LyX provides an easy way to insert an Index entry (see Section 5.20): from the menu, choose either Insert-->”Index entry of preceding word” (which I personally find easier), or Insert-->”Index entry”, then enter the required word. This method works fine - if you have a small document, with only a few keywords to insert. But what if your document has grown to hundreds of pages, with hundreds (or even thousands) of index entries to insert? See the Index of the PHP-Nuke HOWTO for an example of an Index that cannot be generated manually - unless you want to drive yourself crazy!
Clearly, for a comprehensive Index of large documents, an automatic procedure is necessary. However, the general problem of automatic Index generation is subject of extensive (and still not conclusive) research and I am not going to address it in its full generality here. For our purposes, even a semi-automatic procedure would be very helpful. To this end, I have created the following 4 scripts:
sedscr_list_index_items: lists all index entries contained in a LyX document.
sedscr_delete_index_items: deletes all index entries from a LyX document.
awkscr_create_index_items: creates a list of words used in a LyX document. The list can be subsequently edited manually, mostly deleting unwanted or uninteresting words, to yield a list of words that are used in the document and are interesting enough to be part of its Index.
awkscr_insert_index_items: uses an externally supplied document containing a list of index entries to insert an index entry in a LyX document for every word appearing in that list.
They can be used in the following semi-automatic Index generation procedure:
Optional: create a list of all existing index entries in your document. This is useful not only because you are going to eliminate all index entries from the document in the next step, but also as a backup of the index entries that were currently in use - you might want to reuse them in some later step.
To create a list of all existing index entries in your document, type:
sedscr_list_index_items document.lyx > indexitems |
The generated indexitems file will contain a list of all index entries in document.lyx, one index entry per line, with a semicolon at the end of each line. The semicolon will be used later as a record delimiter in the awk scripts that follow, so don't let it irritate you.
To get an alphabetically sorted list of index items, without duplicate entries and with all symbols at the beginning of the list, use the sort and uniq utilities as follows:
cat indexitems | sort | uniq > indexitems.sorted mv indexitems.sorted indexitems |
Remove all previous index entries from the LyX document. You need this preliminary step because, if you forget to remove already existing index entries, a subsequent run of the awkscr_insert_index_items script may substitute even the existing index terms (those already inside the LyX \index commands) with LyX \index commands. This may or may not happen, depending on the regular expressions used in the current implementation of awkscr_insert_index_items, but it is better to err on the side of caution. What will happen, however, is that repeated invocations of awkscr_insert_index_items will add index entries besides already existing ones. You will thus end up with a document that contains double index entries for each index term in your indexitems file.

--------------------------------------------------

TASK REQUIREMENTS — According to the text on generating an Index in LyX, which character stands at the end of each line in the generated indexitems file?

--------------------------------------------------

With HSE06 hybrid DFT, we obtain for monoclinic AgAlP2S6 (#5) a computed Eg of 2.74 eV. Experiment gives Br3CdCs (P63/mmc) an optical gap of 4.1 eV (experimental value quoted from earlier work). Calculations on cubic perovskite Br3CdCs with HSE06 hybrid DFT yield a computed direct band gap of 2.42 eV. Calculations on triclinic I3TeTl5 (#1) with HSE06 hybrid DFT yield a computed Eg of 1.86 eV. With r2SCAN meta-GGA, we obtain for hexagonal B2Ru3Th (#191) an E_form of -0.55 eV per atom. Calculations on GaInAs2 on −0.5%-strained InAs (cation first) with PBE (remark: positive if it keeps its carrier in the second material) yield a valence band offset of -0.118 eV and a CBO of 0.0148 eV. Calculations on Cs2ICl (I4/mmm) with HSE06 hybrid DFT yield a computed direct band gap of 5.63 eV. Calculations on the (010) surface of Lu2HgS4 (P2/c) with r2SCAN+rVV10 yield an ionization potential (IP) of 6.43 eV. Calculations on cubic N8Ti7 (#225) (compare: mixture) with RPBE against the same mixture yield a RPBE reaction energy for formation from the competing phases of 16 meV/atom. Calculations on orthorhombic H2LiO4V (#43) with r2SCAN meta-GGA yield a total magnetic moment per atom of 0.00 μB per atom. With PET-MAD, we obtain for tetragonal LaN2Th (#141) (temperature: 2400) a mean αL (300–2400 K) from uMLIP molecular dynamics of 11.3 ppm/K and a thermal expansion anisotropy (max − min over the cell axes) from 300 K to 2400 K in MD with a universal interatomic potential of 1.1 ppm/K. With r2SCAN+rVV10, we obtain for trigonal I6LuNa3 (#163) a D_calc of 4.44 g/cm3, an energy relative to the most stable decomposition products of 19 meV/atom and a cohesive energy Ec of 3.15 eV per atom. With r2SCAN+rVV10, we obtain for orthorhombic CaPt3Th (#65) a total magnetic moment per atom of 0.00 μB per atom. With DFT (PBE), we obtain for orthorhombic Ag4Ba7Ge6 (#65) a total magnetic moment per atom of 0.00 μB per atom. Calculations on tetragonal NpO3 (#140) with r2SCAN meta-GGA yield a largest site-resolved magnetic moment of 0.93 Bohr magnetons, a magnetization of 0.00 T and a min(E_non-FM) − EFM of -21.6 meV per magnetic atom. With r2SCAN+rVV10, we obtain for cubic BiNRa3(110) (#221) (alternate slab termination) a surface energy σ of 0.83 J m⁻². With r2SCAN meta-GGA, we obtain for kieserite (MgSO4·H2O) a r2SCAN electronic dielectric constant of 2.38.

Simulation summary

orthorhombic ZnBeS₂ [Pmn2₁, orthorhombic], (010) facet, d_slab = 7.2 Å | HSE | γ_surf 0.52 J/m2
FeCo3B4 [Pm], neutral Co vacancy (site 2 of 3), 32-atom cell, from the pure elements | PET-OMat-S (machine-learned potential) | formation enthalpy 1.63 eV
tetragonal Cu₆LaSi₂ [P4/mmm, tetragonal], neutral vacancy on the Cu sublattice (8-fold site), 36-site supercell, all Δμ = 0 relative to the elemental phases | r2SCAN+SOC (remark: doubtful: it includes the strain energy of another functional's geometry) | formation enthalpy 0.76 eV
chalcopyrite SnCdAs₂, substitutional Te on the Sn site, 1/8 substitution | MACE-MPA-0 (machine-learned potential) | substitution energy 1.36 eV
tetragonal Au₂CaGe₂ [I4/mmm, tetragonal], substitutional Al on the Ge site, 1/10 substitution | r²SCAN | mean density of states in a window of roughly ±0.4 eV centred on E_F 0.322 states/eV per atom
tetragonal Zn₃Rh₄Sb [I4/mmm, tetragonal], substitutional Cd on the Sb site, 1/4 substitution | r2SCAN+rVV10 | substitution energy 0.94 eV
cubic Fr₂Se [Fm3̄m, cubic], (110) facet, d_slab = 8.9 Å | GGA-PBEsol | electron affinity (EA) 2.01 eV
HfTi3VN5 [Cm], neutral H interstitial, 30-atom cell | r²SCAN | greatest distance moved by any host atom 0.158 Å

Calculated properties

| crystal | system | functional | remark | result |
|---|---|---|---|---|
| vacuum-separated ZrO2 (101) slab containing 5 cation planes and constructed from the tetragonal structure (space group P42/nmc) | 4 adsorbed H2O per face per 45 Å² surface unit cell, indices based on a 3.6 × 3.6 × 5.2 Å unit cell | LDA on r²SCAN+rVV10 geometries | the same calculation in r2SCAN+rVV10 missed its lab check | surface energy per unit area (mean of both faces, relative to the crystal and free H2O at 0 K) -0.7 J m-2; ΔE_ads per H2O vs. the bare slab (exothermic if negative) -1.463 eV |
| vacuum-separated HfO2 (110) slab containing 7 cation planes and constructed from the tetragonal structure (space group P42/nmc) | indices defined for lattice constants 3.6, 3.6, 5.2 Å, nothing adsorbed, not allowed to lower its symmetry | r²SCAN on r²SCAN+rVV10 geometries | not checked against measurements; keeps its phase only while its symmetry is held | surface energy per unit area (mean of both faces) 1.9 J m-2; E − E(bulk monoclinic P21/c) 595.8 meV per cation; absolute electrostatic potential energy difference between the vacuum regions on either side of the slab 0.00 eV |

r²SCAN predicts that rock-salt magnesium sulfide (#225) has a hydrogenic donor ionization energy E_D of 30.3 meV, an a_B* of a hydrogen-like donor of 16.5 Å and an effective static dielectric constant seen by a point charge of 14.3.
GGA-PBEsol gives a neutral N vacancy in antiperovskite Cr3GaN (Pm-3m) a change in total cell magnetization due to one vacancy of 0.00 Bohr magnetons.
r²SCAN predicts that CaCuIn2 (Cmcm) has an atomic volume of 22 Å³/atom. In experiments on CaCuIn2 (Cmcm), the volume is 22.09 Å³/atom (diffraction).
HSE predicts that Gd₄CaO₇ (#2) (remark: the magnetic order is undecided) has a site magnetic moment (max.) of 6.88 Bohr magnetons, a μ_0M of 0.23 T and a lowest energy among non-FM spin configurations, referenced to FM of -2 meV per magnetic atom.
r2SCAN0 gives Mg₃₁CuO₃₂ (#123) an E_f of -2.9 eV atom⁻¹.
HSE predicts that SnKSb (#186) has a computed E_g of 0.8 eV. Experimentally, it has a band gap of 0.54 eV (powder, diffuse reflectance).
r²SCAN predicts that GaNbGe (101) (#43) has a surface energy σ of 1.7 J m⁻².
HSE06+D3 gives InCdPS (#160) an E_f of -0.5 eV atom⁻¹.
r2SCAN+rVV10 gives BiIn₂S (#141) an E_f of -0.3 eV atom⁻¹.
r2SCAN+rVV10 gives AlCuTeS (110) (#24) an E_vac − E_VBM (semilocal DFT) of 5.29 eV and a χ (semilocal DFT) of 4.14 eV.
r²SCAN predicts that Tl₂Ca₃Ge₃ (001) (#62) (another cut) has a surface energy σ of 0.7 J m⁻².
r²SCAN predicts that PtSi₇O₁₆ (#5) has an atomic volume of 15 Å³/atom.
r²SCAN predicts that PtNd₂Na₂O₆ (#5) has a ρ_calc of 7.28 g cm⁻³ and a signed distance to the hull of all other phases (positive above) of 12 meV/atom.
vdW-DF3-opt2 gives BeCd₄Te₅ (#82) an atomic volume of 32 Å³/atom.
r2SCAN+U gives NiMgLa₂O₆ (#148) a net magnetic moment μ of 0.0 Bohr magnetons per atom.
r²SCAN gives the (201) surface of Mg16Sn8Ge8BiP31 (P1) a surface energy σ of 0.8 J m⁻².
r²SCAN predicts that PbGe₃Se₄ (#6) has a net magnetic moment μ of 0.0 Bohr magnetons per atom.
r²SCAN predicts that Sn₈Cd₄Be₃FeP₁₆ (#82) has an E_f of -0.2 eV atom⁻¹.
r2SCAN+rVV10 predicts that K2NiF4-type ZrBa₂S₄ (001) has an ionization potential (IP) of 4.8 eV.
r²SCAN gives the (20-1) surface of Hf3NiGe3 (C2/m) (no spin) a work function Φ of 4.5 eV.
HSE predicts that Rh₂CaO₄ (#62) has a computed E_g of 2.8 eV.
HSE gives Sr2WO5 (Pnma) a computed E_g of 4.4 eV. In the lab, Sr2WO5 (Pna21) shows a band gap of 4.0 eV (powder, UV-vis diffuse reflectance).
r²SCAN predicts that ordered In₀.₅Ga₁.₅O₃ (#2) has an energy to create one oxygen vacancy on a crystal facet of 4.16 eV.
HSEsol gives MnHg₃Ag₈Ge₄O₁₆ (#44) a net magnetic moment μ of 0.2 Bohr magnetons per atom.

--------------------------------------------------

TASK SOLUTION — A semicolon stands at the end of each line.